Getting Started
Installation
pip install tdfpy
Requires Python 3.12+.
Detecting Acquisition Type
Before loading data, you can inspect the acquisition type of a .d folder:
from tdfpy import get_acquisition_type
acq_type = get_acquisition_type(D_PATH)
# Returns one of: "DDA", "DIA", "PRM", "Unknown"
print(acq_type)
DDA Acquisitions
from tdfpy import DDA
with DDA(D_PATH) as dda:
# Iterate over MS1 frames
for frame in dda.ms1:
print(f"Frame {frame.frame_id} at RT {frame.time:.1f}s")
# Centroid the frame — returns shape (N, 3): [m/z, intensity, 1/K0]
peaks = frame.centroid()
print(f" {len(peaks)} centroided peaks")
# Iterate over precursors (MS2)
for precursor in dda.precursors:
print(f"Precursor {precursor.precursor_id}: {precursor.largest_peak_mz:.4f} m/z")
# Raw centroided peaks from Bruker's algorithm
peaks = precursor.peaks
DIA Acquisitions
from tdfpy import DIA
with DIA(D_PATH) as dia:
# MS1 frames
for frame in dia.ms1:
peaks = frame.centroid()
# DIA windows
for window in dia.windows:
print(f"Window group {window.window_group}: isolation {window.isolation_mz} m/z")
peaks = window.centroid()
Lookups and Queries
Access frames, precursors, or windows directly by ID or query by properties.
from tdfpy import DDA
with DDA(D_PATH) as dda:
# Access by ID
frame = dda.ms1[1]
precursor = dda.precursors[1]
# Query precursors by m/z and retention time
results = dda.precursors.query(
mz=1292.63,
mz_tolerance=20.0, # ppm by default
rt=2400.0, # seconds
rt_tolerance=30.0, # seconds
)
for p in results:
print(p.precursor_id, p.largest_peak_mz)
from tdfpy import DIA
with DIA(D_PATH) as dia:
# Get all windows in a window group
group_windows = dia.windows[0] # returns a list
# Query windows by retention time
results = dia.windows.query(rt=1200.0, rt_tolerance=60.0)
for w in results:
print(w.window_group, w.isolation_mz)
How Data Access Works
A .d folder contains two files: analysis.tdf (a SQLite database with metadata) and
analysis.tdf_bin (a binary file with the raw spectral data).
When you open a DDA or DIA reader, it immediately:
- Opens a connection to the binary file
- Reads all frame and precursor metadata from the SQLite database into memory
The objects you get back — Frame, Precursor, DiaWindow, etc. — all hold a reference
to that open connection.
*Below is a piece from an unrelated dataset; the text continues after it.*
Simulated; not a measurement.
{"material": "I4/mcm Fe₂B(101) on I4/mmm Rb₂HgO₂(001)", "family": "metals on semiconductors and insulators", "design": {"substrate": "Rb2HgO2", "film": "Fe2B", "fit": 1}, "method": "One abrupt interface between two stoichiometric slabs in vacuum, at 0 K, with the film strained to the substrate. Indices are on the axes of each space group's standard setting. Each crystal was relaxed beforehand in r²SCAN+rVV10 in VASP. The learned potential PET-MAD ranked its faces and endings, and with D3 chose the arrangement, and but for magnetic metals and some other magnets set the film's thinning and inner displacements and each slab's far face, which DFT holds as they are. r²SCAN+rVV10 in our DFT code (PAW, 480 eV, dipole correction) relaxed up to 6 Å on each side of the interface, and the same atoms of each slab alone, for up to three pairs of endings. The values are those of the pair with the highest work of separation less the cost of its two cuts, which is the potential's less what the bare slabs gain in DFT. Band edges are those of the unstrained bulk crystals in HSE06, plus any spin–orbit shift from r²SCAN in VASP, lined up by the atoms' potentials in each slab's middle, and followed to the interface along any field there.", "check_against_measurements": {"summary": "The barriers were compared with published measurements on 249 pairs, whatever face was measured and with a pair's two barriers related by its measured gap, and were 0.45 eV off for electrons and 0.53 for holes (root mean square), with the largest misses on wide gaps. Their differences between two substrates under one metal beat predicting none, though for electrons only narrowly without the gaps of over 5 eV, but those between two metals on one substrate didn't: they were 0.44 eV off against 0.38, though 70% of those measured at 0.2 eV or more had the right sign. The works were compared with those of 62 pairs, mostly from liquid drops on ceramics or glass and then raised by 28% (the median by which the solid metals' calculated surface energies exceed their liquids' measured surface tensions), and were 0.76 J/m² too high on average, most of all on nitrides, SiC and diamond, and their differences were worse than predicting none (1.04 against 0.54 J/m²). The dipole is unchecked. Where two metals' barriers were calculated to differ by 0.65 eV or more, the measured difference was typically a third of that, so a ranking of metals is the calculation's, and may not hold in real contacts. The 25 electron barriers that were calculated at 0.6 eV or less, with 1.5 eV or more for holes, were 0.5 eV too low on average. About a fifth of the library was added after this comparison: most of its magnets, ordered alloys and semimetals, every crystal of over 24 atoms, and those with Pr, Nd or a noble gas. Eleven electron barriers with those metals, seven of them Cr's, were then 0.77 eV off, or 0.43 without Cr on BN, which was 2.2 eV too low. Three more were stopped unfinished.", "properties": {"electron barrier": {"bar": "missed, with an error in a change of substrate of 0.63 eV, against a bar of 0.40 and 1.31 for predicting no change", "least_change_taken_as_resolved": "0.65 eV"}, "hole barrier": {"bar": "missed, with an error in a change of substrate of 0.80 eV, against a bar of 0.40 and 1.71 for predicting no change", "least_change_taken_as_resolved": "0.8 eV"}}, "failed": {"a barrier's change between two metals on one substrate": "an error of 0.44 eV, against a bar of 0.40 and 0.38 for predicting no change", "work of separation": "an error in a change of 1.04 J/m², against a bar of 0.45 and 0.54 for predicting no change"}}, "known_limit": "Against measurements of liquid metals on crystals with a gap, this method's works of separation did worse than predicting no change. They are those of ideal, clean faces, and can be many times the measured ones, above all on diamond, SiC and nitrides. Our DFT code often warns that a k-mesh, which is shifted off Γ, lacks the crystal's symmetry. For 107 bulk crystals with that warning, the HSE06 gaps were within 0.1 eV of VASP's. Its effect on the slabs is untested.", "warnings": ["Nothing tests how far the two crystals would react in time, or whether this interface could be grown. Other faces, endings or oxygen contents can give very different values."], "caution": "Some of these results are doubtful; see the notes after them.", "substrate": {"formula": "Rb2HgO2", "space_group": "I4/mmm", "lattice_lengths_A": [4.087, 4.087, 14.263], "face": "(001)", "cells_in_the_ending": 1, "outer_planes_before_relaxing": "Rb, O at 0.4 Å, Hg at 2.4 Å", "on_the_relaxed_bare_face": "each element's outermost atom lies at a depth of 0.0 Å for Rb, 0.4 Å for O and 2.4 Å for Hg", "hse06_gap_eV": 3.39, "r2scan_rvv10_gap_without_spin_orbit_coupling_eV": 2.46, "spin_orbit_coupling_included": true, "bare_ionisation_energy_eV": 3.67, "bare_electron_affinity_eV": 0.28}, "film": {"formula": "Fe2B", "space_group": "I4/mcm", "lattice_lengths_A": [5.081, 5.081, 4.226], "face": "(101)", "cells_in_the_ending": 1, "outer_planes_before_relaxing": "FeB, Fe at 0.5 Å, FeB at 1.8 Å, Fe at 2.2 Å", "on_the_relaxed_bare_face": "each element's outermost atom lies at a depth of 0.0 Å for Fe and 0.4 Å for B", "note": "The lattice lengths are the unstrained crystal's, and the bare levels the strained film's.", "bare_work_function_eV": 4.22}, "fit": "3 cells of Fe₂B(101) on 3 of Rb₂HgO₂(001), with [1-1-1] along [010], in 50.1 Å² and 108 atoms; the film is strained by +4.1% and −4.4% in the plane and +0.2% along its normal", "values": {"electron_barrier_eV": 1.5, "hole_barrier_eV": 1.89, "work_of_separation_J_per_m2": 0.93, "shortest_distance_across_A": 1.7, "interface_dipole_eV": 2.44}, "standard_errors": {}, "definitions": {"electron_barrier_eV": "The substrate's conduction edge less the Fermi level.", "hole_barrier_eV": "The Fermi level less the substrate's valence edge.", "work_of_separation_J_per_m2": "The energy to part the interface into two relaxed slabs, with the film still strained.", "shortest_distance_across_A": "The shortest distance between an atom of the substrate and one of the film.", "interface_dipole_eV": "How far joining raises the film's levels against the substrate's, from where a common vacuum level puts them."}, "search": ["the learned potential PET-MAD, with D3's dispersion, relaxed 32 placings, and has a work of separation of 1.75 J/m² for this one", "Rb₂HgO₂ ends, before relaxing and in one cell of its face, in Rb, O at 0.4 Å, Hg at 2.4 Å", "Fe₂B ends, before relaxing and in one cell of its face, in FeB, Fe at 0.5 Å, FeB at 1.8 Å, Fe at 2.2 Å", "the potential has no spin, and was given Cr in place of Fe", "in the search, ferromagnetic Fe₂B kept its bulk's structure throughout"], "other_endings": [], "bonding": "shortest distance across 1.70 Å (Fe–O, the film's atom first); contacts within 1.17 times their covalent radii and 0.7 Å of both atoms' shortest: Fe–O 6.0 per nm² at 1.70–1.85 Å, Fe–Rb 6.0 per nm² at 3.26–3.67 Å, B–Rb 4.0 per nm² at 3.30 Å", "structure": {"cell_A": [[4.087, 0.0, 0.0], [0.0, 12.262, 0.0], [0.0, 0.0, 46.08]], "symbols": "Rb O Hg O Rb Rb O Hg O Rb Rb O Hg O Rb Rb O Hg O Rb Rb O Hg O Rb Rb O Hg O Rb Rb O Hg O Rb Rb O Hg O Rb Rb O Hg O Rb Fe B Fe Fe B Fe Fe B Fe Fe B Fe Fe B Fe Fe B Fe Fe B Fe Fe B Fe Fe B Fe Fe B Fe Fe B Fe Fe B Fe Fe B Fe Fe B Fe Fe B Fe Fe B Fe Fe B Fe Fe B Fe Fe B Fe Fe B Fe Fe B Fe", "substrate_atoms": 45, "positions_from_the_learned_potential_A": [[2.05, 2.05, 7.03], [0.01, 0.01, 7.53], [0.0, 0.01, 9.5], [4.09, 4.09, 11.47], [2.04, 2.04, 11.87], [0.0, 0.0, 14.23], [2.04, 2.04, 14.63], [2.04, 2.04, 16.62], [2.04, 2.04, 18.6], [0.0, 0.0, 19.0], [2.04, 2.04, 21.36], [4.07, 0.3, 21.74], [4.08, 11.55, 23.57], [1.09, 4.4, 26.95], [0.7, 1.55, 26.04], [2.05, 6.14, 7.03], [0.01, 4.1, 7.53], [0.0, 4.09, 9.5], [4.09, 8.17, 11.47], [2.04, 6.13, 11.87], [0.0, 4.09, 14.23], [2.04, 6.13, 14.63], [2.04, 6.13, 16.62], [2.04, 6.13, 18.6], [0.0, 4.09, 19.0], [2.04, 6.13, 21.36], [3.41, 4.32, 23.29], [0.17, 4.44, 25.03], [4.05, 8.38, 27.1], [2.1, 6.85, 26.07], [2.05, 10.23, 7.03], [0.01, 8.19, 7.53], [0.0, 8.18, 9.5], [4.09, 12.26, 11.47], [2.04, 10.22, 11.87], [0.0, 8.17, 14.23], [2.04, 10.22, 14.63], [2.04, 10.22, 16.62], [2.04, 10.22, 18.6], [0.0, 8.17, 19.0], [2.04, 10.22, 21.36], [4.08, 7.97, 21.66], [0.01, 8.74, 23.6], [2.69, 0.24, 27.1], [2.03, 10.16, 26.17], [0.59, 1.99, 39.05], [0.4, 4.18, 38.78], [2.48, 3.64, 38.51], [2.65, 1.46, 37.42], [3.37, 5.01, 37.15], [0.46, 3.11, 36.88], [2.45, 3.67, 35.79], [3.62, 1.76, 35.52], [0.25, 5.31, 35.25], [0.42, 3.14, 34.17], [2.51, 2.6, 33.9], [2.32, 4.78, 33.63], [0.22, 5.34, 32.54], [1.39, 3.43, 32.27], [3.48, 2.89, 32.0], [2.28, 4.81, 30.91], [0.28, 4.27, 30.64], [1.45, 2.36, 30.37], [3.44, 2.92, 29.28], [3.25, 5.1, 29.01], [1.25, 4.56, 28.74], [1.95, 10.17, 39.05], [1.76, 0.09, 38.78], [3.85, 11.81, 38.51], [4.01, 9.64, 37.42], [0.65, 0.93, 37.15], [1.82, 11.28, 36.88], [3.81, 11.84, 35.79], [0.89, 9.94, 35.52], [1.62, 1.22, 35.25], [1.78, 11.31, 34.17], [3.87, 10.77, 33.9], [3.68, 0.69, 33.63], [1.58, 1.25, 32.54], [2.75, 11.61, 32.27], [0.75, 11.07, 32.0], [3.64, 0.72, 30.91], [1.64, 0.18, 30.64], [2.81, 10.54, 30.37], [0.71, 11.1, 29.28], [0.53, 1.02, 29.01], [2.61, 0.48, 28.74], [3.31, 6.08, 39.05], [3.12, 8.26, 38.78], [1.12, 7.72, 38.51], [1.29, 5.55, 37.42], [2.01, 9.1, 37.15], [3.18, 7.19, 36.88], [1.08, 7.75, 35.79], [2.26, 5.85, 35.52], [2.98, 9.4, 35.25], [3.15, 7.22, 34.17], [1.14, 6.68, 33.9], [0.96, 8.87, 33.63], [2.94, 9.42, 32.54], [0.03, 7.52, 32.27], [2.11, 6.98, 32.0], [0.92, 8.89, 30.91], [3.0, 8.35, 30.64], [0.09, 6.45, 30.37], [2.08, 7.01, 29.28], [1.89, 9.19, 29.01], [3.97, 8.65, 28.74]], "relaxed_positions_A": [[2.05, 2.05, 7.03], [0.01, 0.01, 7.53], [0.0, 0.01, 9.5], [4.09, 4.09, 11.47], [2.04, 2.04, 11.87], [0.0, 0.0, 14.23], [2.04, 2.04, 14.63], [2.04, 2.04, 16.62], [2.04, 2.04, 18.6], [0.0, 0.0, 19.0], [2.04, 2.04, 21.36], [4.08, 0.2, 21.64], [4.07, 11.66, 23.61], [0.89, 4.55, 26.6], [0.76, 1.69, 26.08], [2.05, 6.14, 7.03], [0.01, 4.1, 7.53], [0.0, 4.09, 9.5], [4.09, 8.17, 11.47], [2.04, 6.13, 11.87], [0.0, 4.09, 14.23], [2.04, 6.13, 14.63], [2.04, 6.13, 16.62], [2.04, 6.13, 18.6], [0.0, 4.09, 19.0], [2.04, 6.13, 21.36], [3.76, 4.3, 22.8], [0.23, 4.5, 24.64], [4.11, 8.5, 27.01], [2.2, 6.91, 26.05], [2.05, 10.23, 7.03], [0.01, 8.19, 7.53], [0.0, 8.18, 9.5], [4.09, 12.26, 11.47], [2.04, 10.22, 11.87], [0.0, 8.17, 14.23], [2.04, 10.22, 14.63], [2.04, 10.22, 16.62], [2.04, 10.22, 18.6], [0.0, 8.17, 19.0], [2.04, 10.22, 21.36], [4.08, 8.07, 21.6], [0.04, 8.65, 23.64], [2.78, 0.37, 27.03], [2.04, 10.25, 26.19], [0.57, 1.93, 39.1], [0.38, 4.11, 38.83], [2.47, 3.57, 38.56], [2.63, 1.4, 37.47], [3.36, 4.95, 37.2], [0.44, 3.04, 36.93], [2.43, 3.6, 35.84], [3.6, 1.69, 35.57], [0.24, 5.24, 35.3], [0.41, 3.07, 34.22], [2.49, 2.53, 33.95], [2.3, 4.75, 33.7], [0.21, 5.22, 32.52], [1.48, 3.29, 32.43], [3.51, 2.88, 32.01], [2.15, 4.74, 30.94], [0.14, 4.32, 30.48], [1.43, 2.41, 30.4], [3.45, 2.81, 29.27], [3.16, 5.02, 29.17], [1.05, 4.69, 28.44], [1.93, 10.1, 39.1], [1.75, 0.02, 38.83], [3.83, 11.74, 38.56], [4.0, 9.57, 37.47], [0.63, 0.86, 37.2], [1.81, 11.21, 36.93], [3.79, 11.77, 35.84], [0.88, 9.87, 35.57], [1.6, 1.15, 35.3], [1.77, 11.24, 34.22], [3.85, 10.7, 33.95], [3.68, 0.66, 33.7], [1.59, 1.14, 32.56], [2.82, 11.48, 32.41], [0.78, 11.01, 32.04], [3.61, 0.68, 31.05], [1.6, 0.2, 30.62], [2.81, 10.57, 30.42], [0.73, 11.03, 29.32], [0.58, 0.91, 29.28], [2.66, 0.5, 28.73], [3.3, 6.01, 39.1], [3.11, 8.2, 38.83], [1.11, 7.66, 38.56], [1.27, 5.48, 37.47], [1.99, 9.03, 37.2], [3.17, 7.13, 36.93], [1.07, 7.69, 35.84], [2.24, 5.78, 35.57], [2.96, 9.33, 35.3], [3.13, 7.16, 34.22], [1.13, 6.62, 33.95], [0.94, 8.82, 33.7], [2.94, 9.32, 32.56], [0.09, 7.38, 32.4], [2.13, 6.91, 32.02], [0.87, 8.83, 31.03], [2.94, 8.37, 30.61], [0.04, 6.48, 30.38], [2.06, 6.95, 29.3], [1.93, 9.09, 29.27], [4.0, 8.67, 28.7]], "largest_force_eV_per_A": 0.079}, "notes_on_the_results": {"warnings": ["The joined cell has rearranged, moving an atom of O in Rb₂HgO₂ by 1.9 Å, and another search could end elsewhere.", "The crystals have begun to react or mix, and the values include that. These atoms have lost at least half of their shortest bonds to their own crystal, and are bonded to the other: 2 O of Rb₂HgO₂ (from Hg to Fe)."]}, "run_times": ["structure search with the learned potential PET-MAD and D3 (108 atoms): 288 s on 16 vCPUs (AMD EPYC).", "r²SCAN+rVV10 potentials and edges of a bulk crystal in our DFT code (5 atoms): 5 s on 16 vCPUs (AMD EPYC).", "HSE06 band edges of a bulk crystal in our DFT code (5 atoms): 8 s on 16 vCPUs (AMD EPYC).", "r²SCAN+rVV10 relaxation of a slab in our DFT code, 3 runs (45 to 108 atoms): 48 to 3,125 s each on 16 vCPUs (AMD EPYC, Intel Xeon).", "r²SCAN+rVV10 single point of a slab in our DFT code (108 atoms): 428 s on 60 vCPUs (Intel Xeon).", "r²SCAN+rVV10 single point of a slab in our DFT code, 2 runs (45 to 63 atoms): 46 to 143 s each on 16 vCPUs (AMD EPYC)."]}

Their fields (frame_id, rt, monoisotopic_mz, etc.) are
available immediately. Spectral data is fetched lazily: calling .peaks or .centroid()
reads from the binary file at that moment.
This means objects cannot be used after the reader closes:
from tdfpy import DDA
with DDA(D_PATH) as dda:
frame = dda.ms1[1]
peaks = frame.centroid() # fine — connection is open
# peaks = frame.centroid() # RuntimeError: connection is closed
Development
The project uses uv for dependency management and just as a task runner.
just install-dev # install with dev dependencies
just test # run tests
just lint # ruff linter
just check # lint + test + type check
To serve the docs locally:
uv run --group docs mkdocs serve